> _EXERCISE BRIEF_:
According to the text about Goodfellas, in whose backyard did the writer's father play baseball with his godfather?

A lot of
objectors to Goodfellas, and other Scorsese movies, seem to fixate on whether
the actions onscreen are held liable enough to corroborate and reinforce their held
values. I find its viciousness a genuine strength. The nastier I feel the
better. What was once a brisk and funny piece of unceasing directorial flair, an
ostensibly commemorative movie about the lure of hoodlum routine, turns irretrievably
dark once poor little Spider gets popped for an infraction as silly and trivial
as wounding tiny dick Tommy’s inflated ego. Tommy, a once endearing psychopath,
is now an object of scorn and a man whose comeuppance we craved. It’s not
simply that Scorsese has the decency to show these goon’s obligatory downfall,
it’s that these men start to become the sniveling rats that they once hated so
much. They lived long enough to witness themselves/each other change into
wretched losers and traitors. Scorsese would bear witness to a lot of similar
riffraff growing up on Elizabeth
between East Houston and Prince. My own father had a similar experience with
wise-guy sodality, and the confusion felt upon realizing his father’s friends
were criminals. His godfather was a racketeer and killer, my grandfather’s
friend from the homeland. He remembers having pillow fights with him, wrestling,
and playing baseball in his aunt Mary’s backyard. His was privy to only one
side of a very complicated and wicked man, a side advantageous at that time and
place. His chameleonic nature was part of his survival. My father only learned
of this man’s transgressions later in life and I’ve always sensed that he had a
conflicted respect despite actions that were very easy to castigate. It’s the
deception that makes Goodfellas such a singular entry in an already rich
subgenre. I don’t mind heaping praise on this movie, one of my favorites
without question.

> _SUPPLIED INFORMATION_:
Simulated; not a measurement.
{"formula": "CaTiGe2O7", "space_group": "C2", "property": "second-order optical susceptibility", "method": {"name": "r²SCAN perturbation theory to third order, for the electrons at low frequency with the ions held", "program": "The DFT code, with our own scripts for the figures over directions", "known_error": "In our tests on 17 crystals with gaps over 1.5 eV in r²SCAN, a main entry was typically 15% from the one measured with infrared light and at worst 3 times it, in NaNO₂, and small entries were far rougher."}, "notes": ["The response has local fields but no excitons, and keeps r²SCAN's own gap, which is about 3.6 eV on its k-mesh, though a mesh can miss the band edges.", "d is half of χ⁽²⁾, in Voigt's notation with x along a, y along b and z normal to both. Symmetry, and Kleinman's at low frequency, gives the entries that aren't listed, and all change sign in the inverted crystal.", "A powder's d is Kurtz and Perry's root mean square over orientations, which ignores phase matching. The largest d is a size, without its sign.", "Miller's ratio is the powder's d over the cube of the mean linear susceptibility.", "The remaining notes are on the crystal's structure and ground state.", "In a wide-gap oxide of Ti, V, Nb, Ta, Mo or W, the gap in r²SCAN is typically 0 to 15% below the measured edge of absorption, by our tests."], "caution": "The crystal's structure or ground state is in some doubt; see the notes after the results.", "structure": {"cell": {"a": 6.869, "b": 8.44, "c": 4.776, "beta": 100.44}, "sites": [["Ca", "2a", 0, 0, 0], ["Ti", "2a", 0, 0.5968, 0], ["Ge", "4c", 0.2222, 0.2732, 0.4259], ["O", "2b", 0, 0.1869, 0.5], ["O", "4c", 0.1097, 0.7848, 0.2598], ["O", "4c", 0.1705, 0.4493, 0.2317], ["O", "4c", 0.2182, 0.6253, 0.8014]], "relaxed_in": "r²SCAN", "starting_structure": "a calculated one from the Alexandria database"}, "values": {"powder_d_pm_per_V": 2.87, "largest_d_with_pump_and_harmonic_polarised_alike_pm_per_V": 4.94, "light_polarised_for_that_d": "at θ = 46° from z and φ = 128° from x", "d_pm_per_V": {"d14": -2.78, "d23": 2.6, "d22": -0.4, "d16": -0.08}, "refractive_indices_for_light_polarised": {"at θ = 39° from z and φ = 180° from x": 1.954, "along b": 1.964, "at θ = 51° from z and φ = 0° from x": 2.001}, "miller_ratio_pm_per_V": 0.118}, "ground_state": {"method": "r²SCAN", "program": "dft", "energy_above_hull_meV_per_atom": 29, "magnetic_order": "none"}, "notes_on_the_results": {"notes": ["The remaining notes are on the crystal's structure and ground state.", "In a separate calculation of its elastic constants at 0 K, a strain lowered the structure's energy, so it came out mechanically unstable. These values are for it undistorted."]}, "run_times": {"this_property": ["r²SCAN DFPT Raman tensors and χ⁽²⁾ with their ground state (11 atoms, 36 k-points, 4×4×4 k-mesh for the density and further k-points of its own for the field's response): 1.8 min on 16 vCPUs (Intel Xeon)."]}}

> _RESULT OF THIS EXERCISE_:
In his aunt Mary's backyard.